Koszul Lie algebras and their subalgebras
Simone Blumer
TL;DR
The paper studies quadratic and $p$-restricted Koszul Lie algebras, focusing on the Bloch-Kato subclass and their subalgebra structure. It develops and exploits HNN-extensions as a central tool for decomposing and embedding graded Lie algebras, proving that BK algebras admit a Levi-type decomposition and satisfy the Toral Rank Conjecture, while also establishing embedding results for finitely presented graded Lie algebras into quadratic (Koszul) ones. It analyzes cocyclic ideals, Fröberg's formula, and quadratic embeddings to relate subalgebraKoszulity to global Koszulity, and provides extensive treatment of RAAG Lie algebras as a broad Koszul class. Through a suite of examples, including surface Lie algebras and $2$-relator algebras, the work connects cohomology, eigenvalues, and essential decompositions, highlighting how Koszulity interacts with center structure and finiteness properties.
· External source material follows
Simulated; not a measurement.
{"formula": "Zr2FeRu", "space_group": "P4/mmm", "property": "altermagnetism and spin splitting", "method": {"name": "r²SCAN", "program": "dft", "known_error": "Its classing of a given order agreed with a second analysis for all 137 antiferromagnets in our tests, so it is as sure as the calculated order and structure."}, "notes": ["The remaining notes are on the crystal's structure and ground state.", "r²SCAN puts the magnetic metals Cr, Fe and Co too low in energy beside many of their compounds, so one that has been made can seem unstable, most of all where that element is among its competing phases.", "r²SCAN can give a metal moments that are too large, or that the real one lacks, and can choose the wrong order."], "structure": {"cell": {"a": 3.233, "c": 6.415}, "sites": [["Zr", "2g", 0, 0, 0.2443], ["Fe", "1c", 0.5, 0.5, 0], ["Ru", "1d", 0.5, 0.5, 0.5]], "relaxed_in": "r²SCAN", "starting_structure": "a calculated one from the Alexandria database"}, "values": {"is_altermagnet": false, "largest_spin_moment_within_a_sphere_μB": 1.43}, "ground_state": {"method": "r²SCAN", "program": "dft", "energy_above_hull_meV_per_atom": 60, "magnetic_order": "antiferromagnetic"}, "notes_on_the_results": {"notes": ["In the calculated order, spins are parallel out to 4.57 Å, and opposed in all of the Fe–Fe pairs at 6.42 Å and in none at 6.47 Å. The real crystal's pattern can be another.", "It isn't an altermagnet, since a translation takes one spin's atoms to the other's, which makes the two spins' bands the same at every k-point. None of the orders that were searched is one."]}}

The results illuminate structural constraints and constructive methods for building and analyzing Koszul and BK Lie algebras with applications to related group-theoretic contexts.
Abstract
This paper examines (restricted) Koszul Lie algebras, a class of positively graded Lie algebras with a quadratic presentation and specific cohomological properties. The study employs HNN-extensions as a key tool for decomposing and analysing these algebras. Building on a previous work on Koszul Lie algebras ("Kurosh theorem for certain Koszul Lie algebras", S. Blumer), this paper also deals with Bloch-Kato Lie algebras, which constitute a distinguished subclass of that of Koszul Lie algebras where all subalgebras generated by elements of degree $1$ have a quadratic presentation. It is shown that Bloch-Kato Lie algebras satisfy a version of the Levi decomposition theorem and that they satisfy the Toral Rank Conjecture. Two new families of such Lie algebras are introduced, including all graded Lie algebras generated in degree $1$ and defined by two quadratic relations. Throughout the paper, we show many properties of right-angled Artin graded (RAAG) Lie algebras, which form a large class of Koszul Lie algebras.